Concept and real-world RL
Evaluating RL agents requires multiple runs (seeds) because training is stochastic; a single run can be lucky or unlucky. Reporting mean ± std over seeds is common but can be misleading: the std captures between-seed variance, while within-seed variance (e.g. across evaluation episodes) also matters. Stratified or rliable-style confidence intervals use both sources of variance to produce intervals that have correct coverage (e.g. 95% CI that contains the true mean performance with probability 0.95). In robot navigation, healthcare, and trading, we need reliable estimates before deployment.
Where you see this in practice: rliable library; evaluation in RL papers (multiple seeds, confidence intervals); reporting standards for RL benchmarks.
Illustration (confidence intervals): Over 10 seeds, mean return has variance; reporting mean ± std or stratified CIs is standard. The chart below shows mean and std of final return over seeds.
Exercise: Train a PPO agent on 10 different random seeds. Compute the mean and standard deviation of final returns. Then compute stratified confidence intervals using the rliable library. Interpret the results.
Professor’s hints
- Setup: Same env (e.g. CartPole or MuJoCo), same PPO hyperparameters; only the random seed changes (for env, policy init, and any sampling). Train each seed until “done” (e.g. 500k steps or 1M).

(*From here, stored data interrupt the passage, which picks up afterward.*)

# Neural-network predictions (not first-principles results)

1. tetragonal Sn(101) on top of cubic IrP3(110): ML-r2SCAN+rVV10 shortest distance across the interface 2.58 angstrom
2. Fm-3m BaS(100) on Immm RbO(001), fit 2: ML-r2SCAN+rVV10 shortest distance across the interface 3.53 angstrom
3. hexagonal La(0001) on top of tetragonal Bi2O2Se(103): ML-r2SCAN+rVV10 shortest distance across the interface 2.31 angstrom
4. rhombohedral CaCN2(01-12) on top of cubic ZnGa2O4(110): ML-r2SCAN+rVV10 shortest distance across the interface 1.99 angstrom
5. P4/mmm FePt(101) on F-43m BAs(100): ML-r2SCAN+rVV10 shortest distance across the interface 2.09 angstrom
6. Fm-3m Co2FeSi(111) on I4/mmm Sr4As2O(001), fit 2: ML-r2SCAN+rVV10 shortest distance across the interface 2.49 angstrom
7. cubic CoSi2(111) on top of orthorhombic Li2PdO2(011): ML-r2SCAN+rVV10 shortest distance across the interface 1.74 angstrom
8. monoclinic TiO(20-1) on top of fcc Au(100): ML-r2SCAN+rVV10 shortest distance across the interface 2.65 angstrom
9. tetragonal CuAl2(101) on top of cubic Ge(111): ML-r2SCAN+rVV10 shortest distance across the interface 2.43 angstrom
10. cubic Ir(110) on top of γ-AgI(100): ML-r2SCAN+rVV10 shortest distance across the interface 2.69 angstrom
11. rhombohedral CrCl3(0001) on top of tetragonal Si3Ge(110) [diamond structure (100)], coincidence cell 2: ML-r2SCAN+rVV10 shortest distance across the interface 3.31 angstrom
12. cubic Fe(110) on top of cubic InP(110): ML-r2SCAN+rVV10 shortest distance across the interface 2.27 angstrom
13. tetragonal Ba2CaWO6(001) on top of trigonal Nd2O2S(01-11): ML-r2SCAN+rVV10 shortest distance across the interface 2.22 angstrom
14. δ-ZnCl2(010) on top of tetragonal Ba3In2O6(001): ML-r2SCAN+rVV10 shortest distance across the interface 1.87 angstrom
15. orthorhombic MgTi2O5(001) on top of cubic CdF2(110): ML-r2SCAN+rVV10 shortest distance across the interface 1.94 angstrom
16. cubic TaC(100) on top of tetragonal CuAl2(110): ML-r2SCAN+rVV10 shortest distance across the interface 2.00 angstrom
17. orthorhombic BaPbO3(110) on top of rhombohedral InSe(0001): ML-r2SCAN+rVV10 shortest distance across the interface 2.81 angstrom
18. hexagonal Ru7B3(10-10) on top of cubic LaN(100): ML-r2SCAN+rVV10 shortest distance across the interface 1.82 angstrom
19. P63/mmc WB2(0001) on Im-3m W(110), fit 2: ML-r2SCAN+rVV10 shortest distance across the interface 2.60 angstrom
20. tetragonal Nb5Se4(110) on top of tetragonal MoO2(100), coincidence cell 2: ML-r2SCAN+rVV10 shortest distance across the interface 2.01 angstrom
21. Cmcm YSi(111) on Fm-3m Ni(100): ML-r2SCAN+rVV10 shortest distance across the interface 2.24 angstrom
22. P42/ncm AuBr(001) on Pnma SnS(100): ML-r2SCAN+rVV10 shortest distance across the interface 3.46 angstrom
23. Pm-3n V3Si(110) on I41/amd BaCu2O2(001): ML-r2SCAN+rVV10 shortest distance across the interface 1.86 angstrom
24. cubic V3Sb(111) on top of fcc Al(111): ML-r2SCAN+rVV10 shortest distance across the interface 2.50 angstrom
25. orthorhombic K2S3(110) on top of cubic KMgF3(100): ML-r2SCAN+rVV10 shortest distance across the interface 2.57 angstrom
26. tetragonal HfSiS(001) on top of rhombohedral Al2O3(11-23), coincidence cell 2: ML-r2SCAN+rVV10 shortest distance across the interface 2.53 angstrom
27. trigonal BeF2(10-11) on top of tetragonal ThOTe(001): ML-r2SCAN+rVV10 shortest distance across the interface 2.62 angstrom
28. Fm-3m Ca(111) on I41/a SrMoO4(101): ML-r2SCAN+rVV10 shortest distance across the interface 2.19 angstrom
29. hexagonal MoSe2(0001) on top of cubic Sc3InN(100): ML-r2SCAN+rVV10 shortest distance across the interface 2.76 angstrom
30. hexagonal PtSb(10-10) on top of trigonal CaI2(0001), coincidence cell 2: ML-r2SCAN+rVV10 shortest distance across the interface 3.72 angstrom
31. tetragonal FePt(100) on top of orthorhombic ScAlN2(110) [wurtzite (10-10)]: ML-r2SCAN+rVV10 shortest distance across the interface 1.99 angstrom
32. C2/m Ni3Sn4(100) on P2/c InTaO4(110): ML-r2SCAN+rVV10 shortest distance across the interface 1.90 angstrom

- Final return: For each seed, take the mean return over the last 50 (or 100) evaluation episodes (no exploration). So you have 10 numbers: one per seed.

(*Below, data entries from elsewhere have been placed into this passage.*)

Learned estimates of DFT results (not simulated directly):

Compound; Symmetry; Functional; Valence spin splitting [meV]
monoclinic Ba3 Cl23 Rb1 Zr3; C2/c, No. 15; ML-r2SCAN with spin–orbit coupling; 0.0
monoclinic Al1 Cs2 F6 Fr1; P2₁/c, No. 14; ML-r2SCAN with spin–orbit coupling; 0.0
Ba2HgAsP; Pmmn; ML-r2SCAN with spin–orbit coupling; 0.0
orthorhombic Ca1 O3 Po1; Pna2₁, No. 33; ML-r2SCAN with spin–orbit coupling; 9.8
triclinic C₁₁H₁₅ClN₂Se₃S; P1̄, No. 2; ML-r2SCAN with spin–orbit coupling; 0.0
hexagonal Ca5 Cl1 Nb3 O12; P6₃/m, No. 176; ML-r2SCAN with spin–orbit coupling; 0.0
Rb4FeCl3; Cmmm; ML-r2SCAN with spin–orbit coupling; 0.0
triclinic C₁₂H₁₈PbN₁₀O₁₀As₂; P1̄, No. 2; ML-r2SCAN with spin–orbit coupling; 0.0
orthorhombic P1 Rh1 Se1; Pbca, No. 61; ML-r2SCAN with spin–orbit coupling; 0.0
Ba2CaH6Se4O2; P3121; ML-r2SCAN with spin–orbit coupling; 0.4
monoclinic magnesium selenate (MgSeO₄); P2₁/c, No. 14; ML-r2SCAN with spin–orbit coupling; 0.0
triclinic C₁₆H₁₂FIO₂Pt; P1̄, No. 2; ML-r2SCAN with spin–orbit coupling; 0.0
monoclinic Li1 Pa1 Te4 Tl2; P2/m, No. 10; ML-r2SCAN with spin–orbit coupling; 0.0
orthorhombic calcium pyroborate (Ca₂B₂O₅); Ima2, No. 46; ML-r2SCAN with spin–orbit coupling; 0.0
triclinic Cs2 H2 O4 Th1; P1̄, No. 2; ML-r2SCAN with spin–orbit coupling; 0.0
AgBiWS4; P-1; ML-r2SCAN with spin–orbit coupling; 0.0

Approximate values from a learned model for known or invented materials (not first-principles results):

1. Zr5Si3 contact to AlGaAs2 (001): ML-r²SCAN interfacial energy γ 0.22 J/m2
2. ZrVSi contact to AlGaN2 (000-1): ML-r²SCAN interfacial energy γ 0.38 J/m2
3. HfSi on InAs(110): ML-r²SCAN interfacial energy γ 0.87 J/m2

- Mean and std: mean(R), std(R) over the 10 seeds. Report “mean ± std” and optionally “median ± MAD.”
- rliable: Install rliable; use their functions to compute confidence intervals (e.g. stratified bootstrap or interval_overlapping_runs). Input: matrix of returns (runs × evaluation_episodes) or (runs × 1) if you only have one number per run. Output: interval and point estimate. Interpret: “We are 95% confident that the true mean return lies in [L, U].”
- Interpretation: Briefly explain why we need multiple seeds and why a confidence interval is more informative than mean ± std (e.g. std underestimates uncertainty when we have few seeds).
Common pitfalls
- Too few seeds: 10 is a minimum; for papers, 5–10 seeds are common but more is better. With 3 seeds, intervals are very wide.

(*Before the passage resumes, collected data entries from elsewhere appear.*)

* Y2SnSbTe3 (R3m, no. 160): ML-r²SCAN formation energy from the elements -1.09 eV atom⁻¹
* Ag2Mg17S18 (P-421m, no. 113), temperature: 300: ML-r²SCAN mean κ_lat at 300 K with no phonon–isotope scattering (r2SCAN phonon BTE) 3.5 W/mK
* Y3Ni4Si4 (Immm): ML-r²SCAN modulus of elasticity in shear 72 GPa
* ordered Ga0.25Al0.75N (Pm, no. 6), substitutional C impurity at the N site: ML-r2SCAN with HSE06 band edges (remark: further charges may be stable) (0/1-) thermodynamic transition level above the valence band edge 1.61 eV
* Ti4Mn3Al2GaC3 (P4132, no. 213), (210) face: ML-r2SCAN+rVV10 γ_surf 2.43 J/m2
* NiPd10Se5 (P21212, no. 18): ML-r²SCAN B0 127 GPa
* Bi3ScO6 (R-3, no. 148), substitutional Pt impurity at the Bi site: an ML model of the study of a defect (r2SCAN, against HSE06's band edges) (remark: further charges may be stable) defect formation energy at mid-gap under the most favorable growth conditions 1.30 eV
* La6PdGe2 (Fm-3m, no. 225): ML-r²SCAN estimated E_gap 0.00 eV
* amorphous Hf0.43Si0.16B0.17H0.24 (ρ = 2.492 g/cm³): ML-r2SCAN+rVV10 (remark: a learned potential made the glass) formation energy per atom (E_form) -0.29 eV atom⁻¹
* Sr9Y4Sc8S24 (P-1, no. 2): ML-r2SCAN+rVV10 estimated E_gap 0.00 eV
* Ba5Y2As2S (C2/m, no. 12): ML-r2SCAN+rVV10 formation energy from the elements -1.14 eV atom⁻¹
* NaSr2Pd (C2/m, no. 12), (31-2) face: ML-r²SCAN workfunction 2.57 eV
* Ag7NbS6 (Pc, no. 7): ML-r2SCAN+rVV10 (remark: without LO-TO splitting) ω_max(Γ) 406 cm^-1
* Ta4Pt3Te6S8 (Pmmm, no. 47): ML-HSE estimated E_gap 0.00 eV
* Sr3InRhO6 (R-3c, no. 167), substitutional Mn impurity at the Rh site: ML-HSE (remark: further charges may be stable) (1+/0) thermodynamic transition level above the valence band edge 0.98 eV
* Pt3Mo2Zn4GeSb (P3m1, no. 156), (10-10) face: ML-r²SCAN adsorption energy E_ads of H at the r2SCAN level -0.63 eV
* Ba2SnO4 (I4/mmm, no. 139), H interstitial, in the growth that favours it most: ML-r2SCAN with HSE06 band edges (remark: further charges may be stable) defect formation enthalpy with the Fermi energy at midgap 0.56 eV
* MgMoTeO6 (P21212), F on O's site: ML-r2SCAN+rVV10 with HSE06 band edges (remark: further charges may be stable) (1+/0) thermodynamic transition level above the valence band edge 3.25 eV
* La4N2S3 (C2/m), at 300 K: ML-r²SCAN isotopically pure κph 5.4 W/mK
* Mn2Co2GaGe (P2/m, no. 10), (001) face: ML-r²SCAN workfunction 4.11 eV
* In (P63/mmc, no. 194), (0001) face: ML-r²SCAN workfunction 3.88 eV
* trigonal ZrS2(0001)/cubic Si(110) interface: ML-r2SCAN+rVV10 with HSE06 band edges valence band discontinuity ΔEv (positive if higher in the film) -0.54 eV
* amorphous Bi0.05Te0.56Se0.39: ML-r2SCAN with HSE06's shift (remark: a learned potential made the glass; this method failed a lab check) estimated Tauc optical gap 0.66 eV
* AgZn2Al2 (R-3m, no. 166): ML-r²SCAN formation energy from the elements 0.02 eV atom⁻¹
* amorphous Si87Ta13 oxynitride with 28% N: an ML model of a learned potential mass density ρm 3.27 g/cm^3
* TiS2/PtTe2 monolayer: ML-r2SCAN+rVV10 unrelaxed work of adhesion 0.31 J/m2
* Al0.75Ga0.25As/Hg0.25Cd0.75Se interface, pseudomorphic on AlAs0.75P0.25(001): ML-HSE06+SOC (remark: this method failed a lab check) conduction band discontinuity ΔEc (positive if higher in the second layer) -1.20 eV
* (H3O)NaSO4 (Pna21, no. 33), substitutional C impurity at the O site: ML-HSE (remark: further charges may be stable) (0/1-) thermodynamic transition level above the valence band edge 3.30 eV
* amorphous Si0.73Al0.27O1.865: ML-r²SCAN (remark: a learned potential made the glass) formation energy per atom (ΔEf) -2.94 eV atom⁻¹
* Ba2PdSi (P21/m, no. 11): ML-r²SCAN modulus of elasticity in shear 11.1 GPa
* Si2Sn4Ge3S15 (C2/c, no. 15): ML-r2SCAN+rVV10 B0 24.7 GPa
* Au2SnGa (P4/mmm, no. 123): ML-r²SCAN formation energy from the elements -0.04 eV atom⁻¹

- Evaluation episodes: Use a fixed number of eval episodes per seed (e.g. 50) and no exploration (deterministic policy or ε=0) so returns are comparable.
- rliable API: Check the library docs for the exact function (e.g. get_interval or aggregate_metrics); the input format may be a matrix (runs × episodes).
Worked solution (warm-up: evaluation and CIs)
Key idea: We run \(N\) seeds and get returns per episode. We report mean and a confidence interval (e.g. 95% CI via bootstrap or standard error). The rliable library provides stratified bootstrap CIs that are more robust for RL (skewed, heavy-tailed returns). So we can say “algorithm A: 100 ± 10 (95% CI [82, 118])” and compare algorithms with statistical rigor. Always report multiple seeds; one run is not enough.
Extra practice
- Warm-up: Why might “mean ± std over 5 seeds” be misleading when each seed’s return is the mean of 50 evaluation episodes?
- Coding: Train PPO on CartPole for 5 seeds, 200k steps each. For each seed, record mean return over last 50 eval episodes. Compute mean ± std. Then use rliable (or bootstrap by seed) to get a 95% CI. Report both. How much wider is the CI than mean ± std?
- Challenge: Compare interval estimation across algorithms: train PPO and SAC (or DQN) each on 10 seeds. Compute 95% CIs for both. Do the intervals overlap? What can you conclude about which algorithm is better?